=== REQUIREMENT ===
Return only the lines from the one containing "Q: What does r²SCAN+rVV10 give for Na2O2·8H2O" to the end of the material, with each one exactly as it appears.

━━━ SOURCE DATA

W2MoSe4Te2 [P3m1]
functional: PBEsol+DMFT
theoretical VBM–CBM gap: 0.6 eV

orthorhombic Cd3SnSeTe3 [Amm2, orthorhombic]
functional: HSE06
enthalpy of formation: -0.4 eV atom⁻¹

Ba2ZnWO6 [Fm-3m]
functional: HSE06
average volume per atom: 13 A^3/atom
expt.: volume = 13.37 Å³/atom (diffraction)

hexagonal Hg2Eu [P6/mmm, hexagonal]
functional: N12
magnetic moment per atom: 2.3 μB/atom

LaSn2BiO6 [R-3], +1% uniaxial strain along [11-20]
functional: optB88-vdW
theoretical minimum direct energy gap: 1.275 eV

rhombohedral In4Ti7 [R-3m, rhombohedral], uniaxial strain ε = +1% along [0001]
functional: MACE-MPA-0 (machine-learned potential)
average volume per atom: 19 A^3/atom

CdHg2Zn2Te5 [R3m]
functional: SevenNet-l3i5 (machine-learned potential)
average volume per atom: 34 A^3/atom

Au4Sn2BiSb [I-4m2]
functional: SevenNet-0 (machine-learned potential)
enthalpy of formation: 0.0 eV atom⁻¹

orthorhombic Au2V [Cmcm, orthorhombic], (010) in-plane biaxial strain of +3.6%, no out-of-plane cell relaxation
functional: vdW-DF2
mean density of states in a window of roughly ±0.4 eV centred on E_F: 0.893 states/eV per atom
maximum local spin moment: 2.368 μB

cubic Al2Ni [Fm-3m, cubic], keeping the NiSi2 lattice
functional: GGA-PBEsol
mean density of states in a window of roughly ±0.2 eV centred on E_F: 0.393 states/eV per atom
average band velocity magnitude at E_F: 9.450 10⁵ m/s
maximum local spin moment: 0.000 μB

cubic Ag3Hf [Pm-3m, cubic]
functional: r²SCAN
theoretical VBM–CBM gap: 0.0 eV

rhombohedral HgPtF6 [R-3, rhombohedral]
functional: HSE06
theoretical minimum direct energy gap: 3.675 eV

trigonal Cr3W3C2N4 [P3m1, trigonal], keeping the Nb3Cr3C2N4 lattice
functional: MS-B86bl
magnetic moment per atom: 0.6 μB/atom

tetragonal Ir8Fe [I4/mmm, tetragonal]
functional: r²SCAN+rVV10
remark: doubtful: the average over energy may be far from the value at the Fermi level itself, and can even change the other way
mean density of states in a window of roughly ±0.2 eV centred on E_F: 0.885 states/eV per atom

rhombohedral MgCaC2N4 [R-3m, rhombohedral]
functional: DD-r²SCANH
theoretical minimum direct energy gap: 6.393 eV

rhombohedral Al2Cr5CN2 [R-3m, rhombohedral], AFM stacking of FM (11-20) layers
functional: GGA-PBEsol
magnetic moment per atom: 0.0 μB/atom

Cs5AuO2Te [P4/mmm]
functional: B1WC
theoretical VBM–CBM gap: 2.4 eV

monoclinic VNbTi2O8F2 [Cm, monoclinic]
functional: HSE06
average volume per atom: 15 A^3/atom

stannite Cu2HgGeS4 [I-42m], -3% biaxial strain in the (110) plane, other dimensions held
functional: HISS
theoretical VBM–CBM gap: 1.7 eV
expt.: unstrained Cu2HgGeS4 (high-temperature orthorhombic, Pmn21): band gap = 1.6 eV

rhombohedral RuSc4 [R-3m, rhombohedral]
functional: GGA-PBEsol
average volume per atom: 20 A^3/atom

Fe2N [P-31m]
functional: SCAN
magnetic moment per atom: 1.3 μB/atom
expt.: Fe2N (ζ, Pbcn): saturation moment per atom = 0.033 μB

tetragonal InAg2BS4 [I-4, tetragonal]
functional: AM05
directionally averaged hole effective mass (harmonic mean): 0.762 m₀

orthorhombic Ni2Rh4WTa [Amm2, orthorhombic]
functional: HSE06
theoretical VBM–CBM gap: 0.0 eV

VSb3S8 [R-3m], on the lattice of VSb3Se8
functional: HSE06+D3(BJ)
magnetic moment per atom: 0.2 μB/atom

orthorhombic tellurium disulfide (TeS2) [P2_12_12_1, orthorhombic]
functional: r²SCAN
remark: doubtful: it includes the strain energy of another functional's geometry
enthalpy of formation: 0.1 eV atom⁻¹

trigonal AlB2N2P [P3m1, trigonal], pressure: 6 GPa
functional: WC
remark: doubtful: the gap is so narrow that the bands may be crossed or inverted
theoretical minimum direct energy gap: 1.008 eV

rhombohedral MnAg2TeO6 [R3, rhombohedral]
functional: mBEEF
maximum local spin moment: 2.822 μB
median photon energy of the optical transitions: 4.799 eV

cubic ZnLi4Hf [F-43m, cubic]
functional: SOGGA
enthalpy of formation: 0.3 eV atom⁻¹

monoclinic PbRuLaSi [P2_1/m, monoclinic], uniaxial strain ε = +2% along [010]
functional: HSE06
theoretical VBM–CBM gap: 0.0 eV

NiMn [P4/mmm]
functional: GGA-PBEsol
S-wave velocity of the polycrystalline material: 3.538 km s⁻¹
Debye characteristic temperature from elastic data: 526.8 K
expt.: NiMn (L1_0, P4/mmm): Debye temperature = 422 K (calorimetric, low-temperature specific heat)

Rb2GeBr3Cl2I [P1]
functional: optB88-vdW
electron band mass: 0.89 m₀

Nb2Co4Pt3 [P-3m1]
functional: SevenNet-l3i5 (machine-learned potential)
remark: without LO-TO splitting
highest phonon wavenumber at q = 0 (without LO–TO splitting): 210 1/cm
Computed values

Q: What does r²SCAN+rVV10 give for triclinic C₁₃H₁₂N₄O₇ (space group P-1)?
A: The nearest neighbours (H–N) is 1.01 Å, the nearest neighbours (H–O) is 1.05 Å, the nearest neighbours (C–H) is 1.08 Å, the nearest neighbours (C–O) is 1.23 Å, the nearest neighbours (O–N) is 1.23 Å and the nearest neighbours (C–N) is 1.33 Å.

Q: What does r²SCAN give for LiSrGe2 (space group Pnma)?
A: The field gradient Vzz (Li) is 0.06 ×10²¹ V/m², the field gradient's asymmetry (Li) is 0.29, the quadrupole coupling size (Li) is 0.060 MHz, the highest NQR line (Li) is 0.031 MHz, the field gradient Vzz (Sr) is -2.42 ×10²¹ V/m² and the field gradient's asymmetry (Sr) is 0.18.

Task: estimate the HSE result for Na5AgO4 (space group C2/m).
Answer: calculated least direct gap 2.84 eV and calculated band gap with spin-orbit coupling 2.78 eV

Task: estimate the r²SCAN result for rhombohedral Sr₃Pd₇Si₂ (space group R-3m).
Answer: states at the Fermi level per eV per atom of its element (Sr 4d) 0.28, states at the Fermi level per eV per atom of its element (Pd 4d) 0.24 and states at the Fermi level per eV per atom of its element (Si 3p) 0.52

Q: What does r²SCAN+U give for cubic Ba₂ScPuO₆ (space group Fm-3m)?
A: The energy above hull is 0.0 meV/atom and the density is 7.20 g/cm³.

Task: estimate the r²SCAN result for tetragonal TiTaSb (space group I4/mmm).
Answer: mean Bader charge (Ti) 1.15 e, mean Bader charge (Ta) 0.23 e and mean Bader charge (Sb) -1.38 e

Task: estimate the r²SCAN result for AlF3 (space group P4/mbm).
Answer: electron density of states mass 0.58 m_e, effective density of conduction states at 300 K 1.1e+19 per cm³, distance to the next conduction band 1.01 eV, hole mass 3.6 m_e, hole density of states mass 9.6 m_e and effective density of valence states at 300 K 7.4e+20 per cm³

Q: What does r²SCAN+rVV10 give for rhombohedral ordered Bi₂Te₁.₅Se₁.₅ (space group R3m)?
A: The hole mass (in the ab plane) is 0.34 m_e and the hole mass (along c) is 0.48 m_e.

Task: estimate the r²SCAN result for tetragonal Y₂Ni₃IrGa₄ (space group P-4m2).
Answer: plasma frequency 4.51 eV, rms Fermi velocity 4.61 ×10⁵ m/s, resistivity times mean free path 11.9 ×10⁻¹⁶ Ω m², lowest plasma frequency 3.61 eV, highest plasma frequency 4.90 eV and resistivity times mean free path along best axis 9.87 ×10⁻¹⁶ Ω m²

Q: What does r²SCAN give for monoclinic Ca₆Ga₂O (space group P2₁/c)?
A: The hydrostatic bulk modulus is 27.3 GPa.

Task: estimate the r²SCAN result for trigonal YMgCu₂Si₂ (space group P-3m1).
Answer: electrons per atom (filled shells, Y 4d) 2.3, band centre from the Fermi level (filled shells, Y 4d) -2.48 eV, electrons per atom (filled shells, Cu 3d) 9.7, band centre from the Fermi level (filled shells, Cu 3d) -3.66 eV, electrons per atom (filled shells, Si 3p) 3.6 and band centre from the Fermi level (filled shells, Si 3p) -2.99 eV

Q: What does r²SCAN give for La2CuSi3 (space group Fmmm)?
A: The interband ε2 (0.5 eV) is 38, the interband ε2 (0.75 eV) is 17, the interband ε2 (1 eV) is 18, the interband ε2 (1.25 eV) is 22, the interband ε2 (1.5 eV) is 25 and the interband ε2 (2 eV) is 17.

Task: estimate the HSE result for tetragonal SrAl₂Cm₂O₇ (space group I4/mmm).
Answer: calculated band gap 4.74 eV

Task: estimate the r²SCAN+U result for tetragonal Mg₃₀AlTiO₃₂ (space group P4/mmm).
Answer: energy above hull 47 meV/atom and density 3.66 g/cm³

Q: What does r²SCAN give for tetragonal SrNb₄O₆ (space group P4/mmm)?
A: The field gradient Vzz (Sr) is -0.33 ×10²¹ V/m², the field gradient's asymmetry (Sr) is 0.00, the quadrupole coupling size (Sr) is 2.45 MHz and the highest NQR line (Sr) is 0.408 MHz.

Task: estimate the r²SCAN result for monoclinic La₁₂Cu₆O₂₅ (space group C2).
Answer: mean electron effective mass 1.30 m_e

Q: What does r²SCAN give for hexagonal Sr₅InAl₅ (space group P-6m2)?
A: The colour CIELAB (L*) is 77, the colour CIELAB (a*) is -1, the colour CIELAB (b*) is 2 and the colour CIELAB (C*) is 3.

Q: What does r²SCAN give for orthorhombic Sc₆Ni₅Rh (space group Cmmm)?
A: The width of hyperbolic range is 0.00 eV and the mean interband ε2 from 800 to 2500 nm is 16.

Q: What does r²SCAN give for monoclinic Sc₃MgN (space group Pm)?
A: The magnetisation is 0.047 T and the spin polarisation at Fermi level is 8 %.

Task: estimate the r²SCAN result for orthorhombic Cu₂PtS₄ (space group Imma).
Answer: mean interband ε2 from 800 to 2500 nm 16

Q: What does r²SCAN give for tetragonal Ni₉Ga₂As (space group P4/mmm)?
A: The formation energy is -0.24 eV/atom.

Task: estimate the GW (G0W0 from r²SCAN) result for orthorhombic Pb₃TiO₆ (space group Cmc2₁).
Answer: calculated band gap 2.22 eV

Q: What does r²SCAN give for orthorhombic MgPdAuZn (space group Pmmm)?
A: The plasma frequency is 7.84 eV, the rms Fermi velocity is 10.7 ×10⁵ m/s, the resistivity times mean free path is 8.84 ×10⁻¹⁶ Ω m², the lowest plasma frequency is 7.38 eV, the highest plasma frequency is 8.12 eV and the resistivity times mean free path along best axis is 8.02 ×10⁻¹⁶ Ω m².

Task: estimate the r²SCAN shifted to the HSE06 gap result for rhombohedral LaMoN₃ (space group R3c).
Answer: refractive index at long wavelengths 3.32, electronic permittivity 11.1, refractive index at 589 nm 3.90, birefringence at long wavelengths 0.543, birefringence at 589 nm 0.812 and onset of direct absorption at 1 per μm 2.35 eV

Task: estimate the r²SCAN+rVV10 result for trigonal indium sulfide bromide (space group P3m1).
Answer: mean Bader basin volume (In) 15.6 Å³, mean Bader basin volume (S) 29.4 Å³ and mean Bader basin volume (Br) 33.3 Å³

Q: What does r²SCAN give for PdV2S4 (space group P-1)?
A: The shear modulus is 37.6 GPa, the Young's modulus is 95.0 GPa, the Poisson ratio is 0.26, the density is 4.61 g/cm³, the hydrostatic bulk modulus is 56.6 GPa and the universal anisotropy index is 1.8.

Q: What does r²SCAN give for orthorhombic Y₂Cu₂Ga₃ (space group Cmcm)?
A: The permittivity at 633 nm (ε1) is 0.78 and the permittivity at 633 nm (ε2) is 15.

Q: What does r²SCAN give for rhombohedral Zr₃TaZn₈ (space group R3m)?
A: The volume is 16.0 Å³/atom.

Q: What does r²SCAN+rVV10 give for Na2O2·8H2O (space group C2/c)?
A: The mean Bader charge (Na) is 0.89 e, the mean Bader charge (O) is -1.17 e and the mean Bader charge (H) is 0.62 e.

Task: estimate the r²SCAN+rVV10 result for C6H6AgLiN4 (space group P21/c).
Answer: energy above hull 265 meV/atom, cohesive energy 4.69 eV/atom and density 1.87 g/cm³

Task: estimate the r²SCAN result for monoclinic TiNb₂S₄ (space group C2/m).
Answer: log moment slope with log volume 0.65 and hydrostatic bulk modulus 105 GPa

Task: estimate the r²SCAN result for tetragonal LaMg₂GeSi (space group I4mm) (remark: metallic, and in good metals electrons carry most of the heat).
Answer: bulk over shear modulus 1.53, longitudinal sound speed 5.35 km/s, transverse sound speed 3.16 km/s, mean sound speed 3.50 km/s, Debye temperature 372 K and minimum lattice thermal conductivity 0.83 W/(m K)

━━━━━━

=== TASK RESULT ===
Q: What does r²SCAN+rVV10 give for Na2O2·8H2O (space group C2/c)?
A: The mean Bader charge (Na) is 0.89 e, the mean Bader charge (O) is -1.17 e and the mean Bader charge (H) is 0.62 e.

Task: estimate the r²SCAN+rVV10 result for C6H6AgLiN4 (space group P21/c).
Answer: energy above hull 265 meV/atom, cohesive energy 4.69 eV/atom and density 1.87 g/cm³

Task: estimate the r²SCAN result for monoclinic TiNb₂S₄ (space group C2/m).
Answer: log moment slope with log volume 0.65 and hydrostatic bulk modulus 105 GPa

Task: estimate the r²SCAN result for tetragonal LaMg₂GeSi (space group I4mm) (remark: metallic, and in good metals electrons carry most of the heat).
Answer: bulk over shear modulus 1.53, longitudinal sound speed 5.35 km/s, transverse sound speed 3.16 km/s, mean sound speed 3.50 km/s, Debye temperature 372 K and minimum lattice thermal conductivity 0.83 W/(m K)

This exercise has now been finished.